### REQUIRED ACTION 1:
According to the text on riding the bus in Israel, in how much time could one drive from the country's northernmost tip to its southernmost point?
### REQUIRED ACTION 2:
List every place mentioned by name in the text on riding the bus in Israel, counting countries, states, regions and cities and giving each one once.

(SOURCE DOCUMENT)

Sharpen Your Elbows and Other Tips for Riding the Bus in Israel
A country smaller than the state of New Jersey, Israel is immensely easy to travel around. One could drive from the northernmost tip in the Galilee to the southernmost point in Eilat – practically to Egypt and Jordan – in less than six hours. While rental cars are fairly inexpensive, gas prices are exorbitant and chances are you’ll pay more for gas than for the car itself.
Luckily, Israel has an impressive public transportation system that connects the entire country. The train is the most pleasant way to go, but it is much more limited in its reach and doesn’t run for weeks at a time so they can work on the tracks. As such the bus, besides being the cheapest option, also ends up being the most reliable. I don’t know how they manage it, but no matter what time of day I travel I have yet to experience traffic, an accident, or a delay.

(End SOURCE DOCUMENT)
(INFORMATION SHOWN)

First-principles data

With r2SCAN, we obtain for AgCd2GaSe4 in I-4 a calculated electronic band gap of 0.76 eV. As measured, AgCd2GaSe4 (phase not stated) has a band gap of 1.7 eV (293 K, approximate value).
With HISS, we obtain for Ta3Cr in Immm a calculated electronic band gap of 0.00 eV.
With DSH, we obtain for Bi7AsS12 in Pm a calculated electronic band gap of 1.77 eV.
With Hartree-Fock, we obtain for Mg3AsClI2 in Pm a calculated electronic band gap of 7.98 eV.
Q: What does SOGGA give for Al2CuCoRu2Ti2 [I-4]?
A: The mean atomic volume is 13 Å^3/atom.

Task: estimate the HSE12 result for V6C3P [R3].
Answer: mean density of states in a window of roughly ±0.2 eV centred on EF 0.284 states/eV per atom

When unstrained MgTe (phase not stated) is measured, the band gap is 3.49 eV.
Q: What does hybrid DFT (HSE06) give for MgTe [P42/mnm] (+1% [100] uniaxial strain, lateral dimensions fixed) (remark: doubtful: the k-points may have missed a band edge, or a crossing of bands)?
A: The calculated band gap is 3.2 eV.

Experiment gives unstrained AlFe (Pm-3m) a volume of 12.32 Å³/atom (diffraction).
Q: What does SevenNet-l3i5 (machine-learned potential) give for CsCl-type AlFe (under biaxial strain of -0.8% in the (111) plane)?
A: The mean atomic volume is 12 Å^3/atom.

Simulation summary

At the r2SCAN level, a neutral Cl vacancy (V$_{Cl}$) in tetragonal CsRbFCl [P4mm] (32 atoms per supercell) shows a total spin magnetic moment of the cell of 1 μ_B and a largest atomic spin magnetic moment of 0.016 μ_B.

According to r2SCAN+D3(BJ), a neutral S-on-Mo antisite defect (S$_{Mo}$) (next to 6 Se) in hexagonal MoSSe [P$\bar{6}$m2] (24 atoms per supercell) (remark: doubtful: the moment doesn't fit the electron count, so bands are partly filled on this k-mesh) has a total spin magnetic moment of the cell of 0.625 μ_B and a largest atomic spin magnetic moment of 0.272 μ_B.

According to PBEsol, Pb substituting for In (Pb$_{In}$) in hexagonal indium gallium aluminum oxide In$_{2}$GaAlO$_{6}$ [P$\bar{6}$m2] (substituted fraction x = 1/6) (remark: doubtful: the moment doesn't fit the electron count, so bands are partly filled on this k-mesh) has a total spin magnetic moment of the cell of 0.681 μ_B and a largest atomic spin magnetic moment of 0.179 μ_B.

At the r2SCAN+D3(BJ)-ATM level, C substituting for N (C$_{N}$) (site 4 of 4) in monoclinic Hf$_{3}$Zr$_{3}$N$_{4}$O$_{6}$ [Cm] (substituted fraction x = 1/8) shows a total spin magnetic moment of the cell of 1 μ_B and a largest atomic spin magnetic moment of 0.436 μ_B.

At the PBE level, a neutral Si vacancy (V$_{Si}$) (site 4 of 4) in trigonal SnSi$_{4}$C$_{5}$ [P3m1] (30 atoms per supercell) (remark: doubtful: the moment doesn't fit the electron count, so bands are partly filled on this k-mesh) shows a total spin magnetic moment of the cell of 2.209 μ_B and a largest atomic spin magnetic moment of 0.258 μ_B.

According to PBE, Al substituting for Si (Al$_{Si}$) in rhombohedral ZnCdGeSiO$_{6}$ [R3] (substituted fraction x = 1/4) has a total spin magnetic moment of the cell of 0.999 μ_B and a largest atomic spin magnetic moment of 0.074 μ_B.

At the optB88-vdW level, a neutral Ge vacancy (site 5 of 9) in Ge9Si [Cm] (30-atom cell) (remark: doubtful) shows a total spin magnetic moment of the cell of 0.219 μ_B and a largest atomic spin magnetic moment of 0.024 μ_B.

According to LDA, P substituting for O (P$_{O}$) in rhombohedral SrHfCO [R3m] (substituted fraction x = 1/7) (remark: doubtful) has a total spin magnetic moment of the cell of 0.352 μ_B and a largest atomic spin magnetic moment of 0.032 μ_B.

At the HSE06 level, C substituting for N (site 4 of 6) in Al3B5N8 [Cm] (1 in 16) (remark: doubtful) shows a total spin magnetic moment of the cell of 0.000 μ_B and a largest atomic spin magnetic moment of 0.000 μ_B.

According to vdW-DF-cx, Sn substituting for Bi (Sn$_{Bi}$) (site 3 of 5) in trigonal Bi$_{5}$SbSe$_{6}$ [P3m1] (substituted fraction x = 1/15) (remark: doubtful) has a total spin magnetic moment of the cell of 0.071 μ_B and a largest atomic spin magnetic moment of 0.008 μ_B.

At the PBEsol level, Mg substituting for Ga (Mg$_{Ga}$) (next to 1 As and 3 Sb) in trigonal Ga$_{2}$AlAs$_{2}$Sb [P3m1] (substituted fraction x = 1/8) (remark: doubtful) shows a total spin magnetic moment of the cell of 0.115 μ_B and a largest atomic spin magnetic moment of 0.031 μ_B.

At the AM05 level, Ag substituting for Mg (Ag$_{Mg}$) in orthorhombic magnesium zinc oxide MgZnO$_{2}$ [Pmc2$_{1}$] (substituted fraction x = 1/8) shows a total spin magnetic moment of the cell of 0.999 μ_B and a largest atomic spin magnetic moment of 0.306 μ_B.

(End INFORMATION SHOWN)

### WRITTEN REPLY 1:
Less than six hours.

### WRITTEN REPLY 2:
Israel, New Jersey, the Galilee, Eilat, Egypt, Jordan